= What the exercise asks =
Check each statement against the tutorial on k-means clustering below and answer yes if it agrees or no if it does not, quoting the exact words of the tutorial that decide it: (a) The training pixels are picked at random from the image. (b) The tileScale setting of 8 is there to make the clusters more accurate. (c) The k-means clustering uses 4 clusters.

====== Extract ======

Then, save the code in a new file using the Save As menu.

Step 2: Generate Training Data

Unlike supervised classification where we collected specific training points, we'll randomly sample pixels from the image:

// Make the training dataset.
var training = Landsat.sample({
    region: Landsat.geometry(),
    scale: 30,
    numPixels: 1000,
    tileScale: 8
});

Key Parameters:

  • numPixels: 1000 - We sample 1000 random pixels
  • tileScale: 8 - Helps avoid memory errors for large regions

Step 3: Instantiate and Train the Clusterer

We'll use k-means clustering with 4 clusters (matching our supervised classification):

// Instantiate the clusterer and train it.
var clusterer = ee.Clusterer.wekaKMeans(4).train(training);

How K-Means Works

  1. Randomly place k seed points in spectral space
  2. Assign each pixel to its closest seed (cluster)
  3. Calculate the mean (centroid) of each cluster
  4. Reassign pixels to the new closest centroid
  5. Repeat until centroids stabilize
K-means visual concept

Figure - K-means visual concept showing iterative clustering

Step 4: Apply the Clusterer

Apply the trained clusterer to classify the entire image:

// Cluster the input using the trained clusterer.
var Kclassified = Landsat.cluster(clusterer);

// Display the clusters with random colors.

====== Stored data ======

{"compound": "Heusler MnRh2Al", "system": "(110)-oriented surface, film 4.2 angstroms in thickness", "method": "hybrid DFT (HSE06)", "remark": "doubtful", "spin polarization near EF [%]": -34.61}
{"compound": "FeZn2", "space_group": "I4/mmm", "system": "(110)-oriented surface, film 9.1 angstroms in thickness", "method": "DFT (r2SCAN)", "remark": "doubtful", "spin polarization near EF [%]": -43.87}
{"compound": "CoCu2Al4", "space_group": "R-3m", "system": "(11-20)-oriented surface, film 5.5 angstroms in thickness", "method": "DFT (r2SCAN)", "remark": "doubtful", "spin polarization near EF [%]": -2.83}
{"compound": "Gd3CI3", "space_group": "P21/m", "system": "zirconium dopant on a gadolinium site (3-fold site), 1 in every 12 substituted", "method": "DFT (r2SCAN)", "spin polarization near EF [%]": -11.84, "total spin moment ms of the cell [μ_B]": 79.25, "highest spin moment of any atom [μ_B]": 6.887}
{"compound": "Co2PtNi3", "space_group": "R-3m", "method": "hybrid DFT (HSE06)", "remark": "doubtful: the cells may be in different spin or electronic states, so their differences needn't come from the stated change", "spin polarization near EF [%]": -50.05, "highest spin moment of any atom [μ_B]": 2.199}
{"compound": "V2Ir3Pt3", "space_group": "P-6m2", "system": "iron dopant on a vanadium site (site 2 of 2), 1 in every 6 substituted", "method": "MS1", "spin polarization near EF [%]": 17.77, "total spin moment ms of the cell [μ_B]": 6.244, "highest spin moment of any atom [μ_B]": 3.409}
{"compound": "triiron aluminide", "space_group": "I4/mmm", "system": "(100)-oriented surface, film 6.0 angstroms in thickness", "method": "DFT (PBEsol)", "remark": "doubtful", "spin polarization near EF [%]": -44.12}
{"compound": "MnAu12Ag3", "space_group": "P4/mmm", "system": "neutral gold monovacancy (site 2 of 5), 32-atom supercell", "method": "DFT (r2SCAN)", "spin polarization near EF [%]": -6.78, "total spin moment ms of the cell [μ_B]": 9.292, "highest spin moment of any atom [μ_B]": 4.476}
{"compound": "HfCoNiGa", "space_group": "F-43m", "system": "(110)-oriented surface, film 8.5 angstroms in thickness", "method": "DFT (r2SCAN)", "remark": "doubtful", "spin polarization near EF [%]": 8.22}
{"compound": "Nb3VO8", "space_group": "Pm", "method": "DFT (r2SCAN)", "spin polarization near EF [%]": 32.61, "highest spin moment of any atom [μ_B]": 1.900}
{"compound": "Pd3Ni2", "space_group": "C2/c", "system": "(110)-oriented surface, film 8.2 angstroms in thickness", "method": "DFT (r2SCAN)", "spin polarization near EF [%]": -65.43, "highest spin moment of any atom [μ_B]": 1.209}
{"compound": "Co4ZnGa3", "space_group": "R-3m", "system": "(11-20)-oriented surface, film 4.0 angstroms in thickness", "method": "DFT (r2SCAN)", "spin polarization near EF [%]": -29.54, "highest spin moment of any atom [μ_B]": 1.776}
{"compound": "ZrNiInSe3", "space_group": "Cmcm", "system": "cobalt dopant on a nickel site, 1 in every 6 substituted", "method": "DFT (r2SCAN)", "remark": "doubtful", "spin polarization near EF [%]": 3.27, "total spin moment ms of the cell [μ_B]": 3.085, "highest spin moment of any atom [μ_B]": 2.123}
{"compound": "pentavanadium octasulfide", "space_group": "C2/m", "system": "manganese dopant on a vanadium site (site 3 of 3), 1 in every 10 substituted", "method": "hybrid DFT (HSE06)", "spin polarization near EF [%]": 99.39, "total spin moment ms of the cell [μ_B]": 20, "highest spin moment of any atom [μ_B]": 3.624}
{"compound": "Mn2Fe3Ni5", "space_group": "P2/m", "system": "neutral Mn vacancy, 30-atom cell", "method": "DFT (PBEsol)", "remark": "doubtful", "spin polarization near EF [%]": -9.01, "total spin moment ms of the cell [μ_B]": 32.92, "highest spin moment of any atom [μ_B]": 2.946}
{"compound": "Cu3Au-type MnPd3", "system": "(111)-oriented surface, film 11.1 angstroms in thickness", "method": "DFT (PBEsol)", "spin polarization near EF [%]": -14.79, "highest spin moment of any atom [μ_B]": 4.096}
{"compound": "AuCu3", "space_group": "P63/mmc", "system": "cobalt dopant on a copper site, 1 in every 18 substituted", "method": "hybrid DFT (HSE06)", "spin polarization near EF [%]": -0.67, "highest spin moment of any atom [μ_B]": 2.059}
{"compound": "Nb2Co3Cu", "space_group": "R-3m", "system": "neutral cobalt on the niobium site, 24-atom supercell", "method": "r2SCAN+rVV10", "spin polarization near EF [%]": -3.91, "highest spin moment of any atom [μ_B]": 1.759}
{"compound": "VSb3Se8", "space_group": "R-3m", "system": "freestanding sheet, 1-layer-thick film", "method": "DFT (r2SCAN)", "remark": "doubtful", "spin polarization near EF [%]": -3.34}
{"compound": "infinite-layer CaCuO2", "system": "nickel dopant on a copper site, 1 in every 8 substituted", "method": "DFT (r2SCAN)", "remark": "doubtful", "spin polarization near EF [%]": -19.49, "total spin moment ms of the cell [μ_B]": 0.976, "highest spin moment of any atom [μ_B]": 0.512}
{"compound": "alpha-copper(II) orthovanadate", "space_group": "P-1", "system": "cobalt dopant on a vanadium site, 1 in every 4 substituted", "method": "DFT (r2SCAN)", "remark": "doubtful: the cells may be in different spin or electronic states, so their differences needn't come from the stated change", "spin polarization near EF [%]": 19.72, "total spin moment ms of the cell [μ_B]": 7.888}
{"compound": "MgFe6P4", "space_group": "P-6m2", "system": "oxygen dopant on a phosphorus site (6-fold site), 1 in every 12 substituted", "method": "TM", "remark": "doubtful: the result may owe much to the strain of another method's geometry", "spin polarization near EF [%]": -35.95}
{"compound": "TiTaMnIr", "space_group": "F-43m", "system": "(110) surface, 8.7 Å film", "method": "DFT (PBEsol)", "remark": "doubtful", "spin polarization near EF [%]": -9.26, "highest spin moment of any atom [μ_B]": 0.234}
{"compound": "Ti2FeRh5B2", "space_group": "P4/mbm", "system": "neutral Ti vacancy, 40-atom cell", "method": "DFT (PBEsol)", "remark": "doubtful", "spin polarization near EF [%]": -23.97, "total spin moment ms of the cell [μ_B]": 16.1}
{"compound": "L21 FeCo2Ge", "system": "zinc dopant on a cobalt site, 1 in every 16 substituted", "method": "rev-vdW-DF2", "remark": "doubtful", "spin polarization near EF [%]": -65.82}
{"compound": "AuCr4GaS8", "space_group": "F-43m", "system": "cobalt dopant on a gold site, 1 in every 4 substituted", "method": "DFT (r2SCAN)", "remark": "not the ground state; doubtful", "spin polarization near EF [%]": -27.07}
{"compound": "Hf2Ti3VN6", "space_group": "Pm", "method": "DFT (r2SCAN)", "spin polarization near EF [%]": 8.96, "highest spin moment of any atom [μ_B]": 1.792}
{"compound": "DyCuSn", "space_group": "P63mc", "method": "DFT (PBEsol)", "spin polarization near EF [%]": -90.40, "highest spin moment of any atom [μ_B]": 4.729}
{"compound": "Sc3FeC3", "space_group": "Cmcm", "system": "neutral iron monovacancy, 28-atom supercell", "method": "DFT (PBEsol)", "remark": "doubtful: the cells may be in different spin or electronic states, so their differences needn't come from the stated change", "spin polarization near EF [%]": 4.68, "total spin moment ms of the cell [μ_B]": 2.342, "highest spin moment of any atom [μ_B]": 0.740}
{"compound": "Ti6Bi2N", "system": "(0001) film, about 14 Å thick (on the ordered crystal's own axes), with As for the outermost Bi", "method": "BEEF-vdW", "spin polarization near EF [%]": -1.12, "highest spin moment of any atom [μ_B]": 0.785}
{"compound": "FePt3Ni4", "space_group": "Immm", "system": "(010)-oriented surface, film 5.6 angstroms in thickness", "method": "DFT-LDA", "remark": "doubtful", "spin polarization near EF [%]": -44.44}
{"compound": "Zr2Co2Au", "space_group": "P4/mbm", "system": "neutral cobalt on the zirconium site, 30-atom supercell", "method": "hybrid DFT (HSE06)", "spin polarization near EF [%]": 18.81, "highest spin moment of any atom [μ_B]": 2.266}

======

= Solution for this problem =
(a) Yes: "we'll randomly sample pixels from the image"
(b) No: "Helps avoid memory errors for large regions"
(c) Yes: "We'll use k-means clustering with 4 clusters"